Use the notes on Zendesk's financial statements to answer these questions.
1. In which country was Zendesk founded, and in what year?
2. On what date was the Annual Report on Form 10-K for the year ended December 31, 2018 filed with the SEC?
3. From what was the consolidated balance sheet as of December 31, 2018 derived?

■ Study text ■
┌────────
NOTES TO CONDENSED CONSOLIDATED FINANCIAL STATEMENTS
 
Note 1. Overview and Basis of Presentation
Company and Background
Zendesk was founded in Denmark in 2007 and reincorporated in Delaware in April 2009.
We are a software development company that provides software as a service, or SaaS, products that are intended to help organizations and their customers build better experiences. Our product family is built upon a modern architecture that enables us and our customers to rapidly innovate, adapt our technology in novel ways, and easily integrate with other products and applications. With our origins in customer service, we have evolved our offerings over time to a family of products and platform that work together to help organizations understand the broader customer journey, improve communications across all channels, and engage where and when it’s needed most.
References to Zendesk, the “Company,” “our,” or “we” in these notes refer to Zendesk, Inc. and its subsidiaries on a consolidated basis.
Basis of Presentation
These unaudited condensed consolidated financial statements have been prepared in accordance with United States generally accepted accounting principles, or GAAP, and applicable rules and regulations of the Securities and Exchange Commission, or SEC, regarding interim financial reporting. Certain information and note disclosures normally included in the financial statements prepared in accordance with GAAP have been condensed or omitted pursuant to such rules and regulations. Therefore, these condensed consolidated financial statements should be read in conjunction with the audited consolidated financial statements and notes included in our Annual Report on Form 10-K, for the year ended December 31, 2018, filed with the SEC on February 14, 2019. There have been no changes to our significant accounting policies described in the Annual Report on Form 10-K that have had a material impact on our condensed consolidated financial statements and related notes, except as described below.
The consolidated balance sheet as of December 31, 2018 included herein was derived from the audited financial statements as of that date. The unaudited condensed consolidated financial statements reflect all normal recurring adjustments necessary to present fairly our financial position, results of operations, comprehensive loss, stockholders' equity, and cash flows for the interim periods, but are not necessarily indicative of the results of operations to be anticipated for the full year ending December 31, 2019.
Use of Estimates
The preparation of our consolidated financial statements in conformity with GAAP requires management to make certain estimates, judgments, and assumptions that affect the reported amounts of assets and liabilities and disclosure of contingent assets and liabilities at the date of the financial statements, as well as the reported amounts of revenue and expenses during the reported periods.
└────────
■ Data shown ■
┌────────
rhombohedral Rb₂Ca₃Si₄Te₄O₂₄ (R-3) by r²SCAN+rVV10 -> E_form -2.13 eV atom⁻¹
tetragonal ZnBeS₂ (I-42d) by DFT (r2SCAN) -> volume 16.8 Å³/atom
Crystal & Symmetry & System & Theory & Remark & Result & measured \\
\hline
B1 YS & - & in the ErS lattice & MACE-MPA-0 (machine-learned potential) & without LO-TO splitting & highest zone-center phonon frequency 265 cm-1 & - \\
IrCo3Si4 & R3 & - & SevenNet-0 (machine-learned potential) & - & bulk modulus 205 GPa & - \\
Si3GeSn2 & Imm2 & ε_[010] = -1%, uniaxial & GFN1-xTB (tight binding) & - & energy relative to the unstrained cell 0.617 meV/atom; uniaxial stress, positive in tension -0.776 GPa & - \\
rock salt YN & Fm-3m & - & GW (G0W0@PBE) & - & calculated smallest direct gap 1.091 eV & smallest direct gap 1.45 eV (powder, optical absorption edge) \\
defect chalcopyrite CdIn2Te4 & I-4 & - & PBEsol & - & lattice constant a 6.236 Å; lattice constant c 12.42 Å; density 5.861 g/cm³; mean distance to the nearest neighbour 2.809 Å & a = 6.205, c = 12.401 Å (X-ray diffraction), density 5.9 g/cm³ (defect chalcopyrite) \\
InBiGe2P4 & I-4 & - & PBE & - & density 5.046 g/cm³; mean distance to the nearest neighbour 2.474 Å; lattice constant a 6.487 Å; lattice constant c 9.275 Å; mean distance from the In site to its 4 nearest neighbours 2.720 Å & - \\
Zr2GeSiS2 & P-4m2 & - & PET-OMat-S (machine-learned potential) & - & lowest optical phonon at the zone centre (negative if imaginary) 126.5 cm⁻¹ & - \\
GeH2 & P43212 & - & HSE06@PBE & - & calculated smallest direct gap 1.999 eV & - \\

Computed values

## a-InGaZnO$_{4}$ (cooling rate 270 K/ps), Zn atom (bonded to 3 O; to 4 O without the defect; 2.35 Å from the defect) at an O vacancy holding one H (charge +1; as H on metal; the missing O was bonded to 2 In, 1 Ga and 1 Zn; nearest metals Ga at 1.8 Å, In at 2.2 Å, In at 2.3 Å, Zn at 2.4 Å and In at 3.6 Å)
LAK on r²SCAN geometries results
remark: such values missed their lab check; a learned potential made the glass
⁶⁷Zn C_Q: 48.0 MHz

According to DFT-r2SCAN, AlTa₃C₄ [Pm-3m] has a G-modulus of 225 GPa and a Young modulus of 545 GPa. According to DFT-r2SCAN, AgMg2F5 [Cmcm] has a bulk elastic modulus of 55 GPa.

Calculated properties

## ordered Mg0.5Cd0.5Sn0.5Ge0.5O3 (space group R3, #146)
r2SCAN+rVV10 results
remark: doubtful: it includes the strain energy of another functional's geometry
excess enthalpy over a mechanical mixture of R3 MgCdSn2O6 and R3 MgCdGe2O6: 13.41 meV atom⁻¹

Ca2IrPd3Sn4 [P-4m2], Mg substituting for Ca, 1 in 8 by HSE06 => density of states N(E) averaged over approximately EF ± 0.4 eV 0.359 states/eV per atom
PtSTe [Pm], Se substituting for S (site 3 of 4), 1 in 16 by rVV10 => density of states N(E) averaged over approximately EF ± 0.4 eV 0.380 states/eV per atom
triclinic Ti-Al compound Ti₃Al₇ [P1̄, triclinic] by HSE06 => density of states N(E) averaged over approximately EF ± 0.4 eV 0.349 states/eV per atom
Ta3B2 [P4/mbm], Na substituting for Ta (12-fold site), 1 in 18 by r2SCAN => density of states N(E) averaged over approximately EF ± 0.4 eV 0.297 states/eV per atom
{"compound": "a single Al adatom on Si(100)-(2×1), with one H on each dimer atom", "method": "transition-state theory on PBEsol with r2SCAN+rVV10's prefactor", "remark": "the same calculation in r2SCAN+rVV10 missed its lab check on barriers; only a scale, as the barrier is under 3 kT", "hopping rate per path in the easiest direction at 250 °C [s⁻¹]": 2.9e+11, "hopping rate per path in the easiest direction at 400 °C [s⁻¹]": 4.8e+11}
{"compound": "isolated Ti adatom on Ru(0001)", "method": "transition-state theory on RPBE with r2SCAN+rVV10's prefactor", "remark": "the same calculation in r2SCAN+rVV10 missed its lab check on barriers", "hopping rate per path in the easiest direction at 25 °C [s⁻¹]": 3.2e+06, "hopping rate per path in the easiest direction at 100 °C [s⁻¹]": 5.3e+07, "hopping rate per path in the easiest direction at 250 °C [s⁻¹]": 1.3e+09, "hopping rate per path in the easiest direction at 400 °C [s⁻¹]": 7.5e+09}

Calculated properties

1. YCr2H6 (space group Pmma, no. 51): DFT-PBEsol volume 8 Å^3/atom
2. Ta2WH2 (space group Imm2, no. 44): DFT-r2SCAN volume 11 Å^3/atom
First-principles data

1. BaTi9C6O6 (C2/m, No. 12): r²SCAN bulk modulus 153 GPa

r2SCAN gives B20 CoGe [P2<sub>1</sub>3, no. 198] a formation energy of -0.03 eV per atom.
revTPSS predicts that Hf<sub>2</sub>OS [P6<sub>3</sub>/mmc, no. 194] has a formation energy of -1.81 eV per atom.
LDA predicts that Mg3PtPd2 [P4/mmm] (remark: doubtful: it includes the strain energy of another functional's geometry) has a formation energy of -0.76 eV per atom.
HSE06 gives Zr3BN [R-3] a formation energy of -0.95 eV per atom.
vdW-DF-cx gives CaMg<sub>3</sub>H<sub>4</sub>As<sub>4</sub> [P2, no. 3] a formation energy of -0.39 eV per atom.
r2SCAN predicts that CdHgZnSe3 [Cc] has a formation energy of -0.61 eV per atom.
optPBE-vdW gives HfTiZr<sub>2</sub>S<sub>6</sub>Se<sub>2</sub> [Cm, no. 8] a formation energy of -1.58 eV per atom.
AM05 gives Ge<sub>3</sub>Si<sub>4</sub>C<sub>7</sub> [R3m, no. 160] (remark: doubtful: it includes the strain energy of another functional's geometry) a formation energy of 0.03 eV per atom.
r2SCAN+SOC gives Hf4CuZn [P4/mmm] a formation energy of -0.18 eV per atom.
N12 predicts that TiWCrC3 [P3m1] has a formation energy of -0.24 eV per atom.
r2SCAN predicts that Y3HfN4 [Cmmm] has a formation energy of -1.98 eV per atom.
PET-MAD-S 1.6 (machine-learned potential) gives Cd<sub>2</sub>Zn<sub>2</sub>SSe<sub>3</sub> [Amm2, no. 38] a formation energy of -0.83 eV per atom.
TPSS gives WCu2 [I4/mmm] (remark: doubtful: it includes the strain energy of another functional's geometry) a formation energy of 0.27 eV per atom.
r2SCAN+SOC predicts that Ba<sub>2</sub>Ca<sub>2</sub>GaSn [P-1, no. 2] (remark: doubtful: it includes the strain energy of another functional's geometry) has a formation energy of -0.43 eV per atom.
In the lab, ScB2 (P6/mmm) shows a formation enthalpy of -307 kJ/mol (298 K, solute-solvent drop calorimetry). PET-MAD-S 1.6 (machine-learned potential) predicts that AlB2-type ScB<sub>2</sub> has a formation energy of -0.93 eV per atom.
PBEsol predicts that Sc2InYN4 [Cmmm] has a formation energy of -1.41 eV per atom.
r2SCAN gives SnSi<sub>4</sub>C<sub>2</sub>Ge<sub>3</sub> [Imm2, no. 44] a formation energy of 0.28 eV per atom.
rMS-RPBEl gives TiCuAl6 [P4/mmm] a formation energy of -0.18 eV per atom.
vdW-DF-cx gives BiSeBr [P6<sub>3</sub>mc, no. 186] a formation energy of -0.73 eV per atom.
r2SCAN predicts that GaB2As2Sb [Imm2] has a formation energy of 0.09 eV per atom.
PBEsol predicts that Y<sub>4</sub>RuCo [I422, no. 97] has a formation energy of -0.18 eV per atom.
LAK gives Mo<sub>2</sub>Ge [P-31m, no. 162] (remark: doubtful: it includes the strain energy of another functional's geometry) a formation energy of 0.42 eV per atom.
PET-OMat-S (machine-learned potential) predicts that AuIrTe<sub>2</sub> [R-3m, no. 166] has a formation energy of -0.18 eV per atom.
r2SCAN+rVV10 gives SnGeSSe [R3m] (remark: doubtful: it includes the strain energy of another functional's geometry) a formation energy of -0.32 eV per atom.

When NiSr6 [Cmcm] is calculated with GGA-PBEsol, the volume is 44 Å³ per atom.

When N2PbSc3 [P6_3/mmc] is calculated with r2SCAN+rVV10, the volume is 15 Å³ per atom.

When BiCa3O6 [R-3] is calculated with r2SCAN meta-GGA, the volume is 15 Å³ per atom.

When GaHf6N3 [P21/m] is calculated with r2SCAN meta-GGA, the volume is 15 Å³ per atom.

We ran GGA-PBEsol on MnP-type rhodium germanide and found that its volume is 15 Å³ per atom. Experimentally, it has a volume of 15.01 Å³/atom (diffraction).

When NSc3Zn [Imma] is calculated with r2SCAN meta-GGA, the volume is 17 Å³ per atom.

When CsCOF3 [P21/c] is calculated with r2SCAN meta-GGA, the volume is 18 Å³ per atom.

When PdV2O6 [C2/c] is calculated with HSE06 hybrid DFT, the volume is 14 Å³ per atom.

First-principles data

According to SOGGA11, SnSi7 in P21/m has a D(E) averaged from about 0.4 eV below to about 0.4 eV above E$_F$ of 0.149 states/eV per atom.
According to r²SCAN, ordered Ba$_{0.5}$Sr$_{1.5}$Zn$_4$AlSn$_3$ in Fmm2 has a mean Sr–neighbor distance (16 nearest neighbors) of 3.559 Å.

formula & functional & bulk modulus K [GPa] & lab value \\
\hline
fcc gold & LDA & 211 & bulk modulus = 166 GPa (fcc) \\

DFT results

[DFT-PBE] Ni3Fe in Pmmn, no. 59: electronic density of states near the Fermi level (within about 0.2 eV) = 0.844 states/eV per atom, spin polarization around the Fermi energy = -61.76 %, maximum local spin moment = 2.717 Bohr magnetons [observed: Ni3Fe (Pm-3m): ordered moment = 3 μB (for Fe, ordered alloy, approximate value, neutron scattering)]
└────────
■ Exercise output ■
1. Zendesk was founded in Denmark in 2007.
2. The Annual Report on Form 10-K was filed with the SEC on February 14, 2019.
3. The consolidated balance sheet was derived from the audited financial statements as of that date.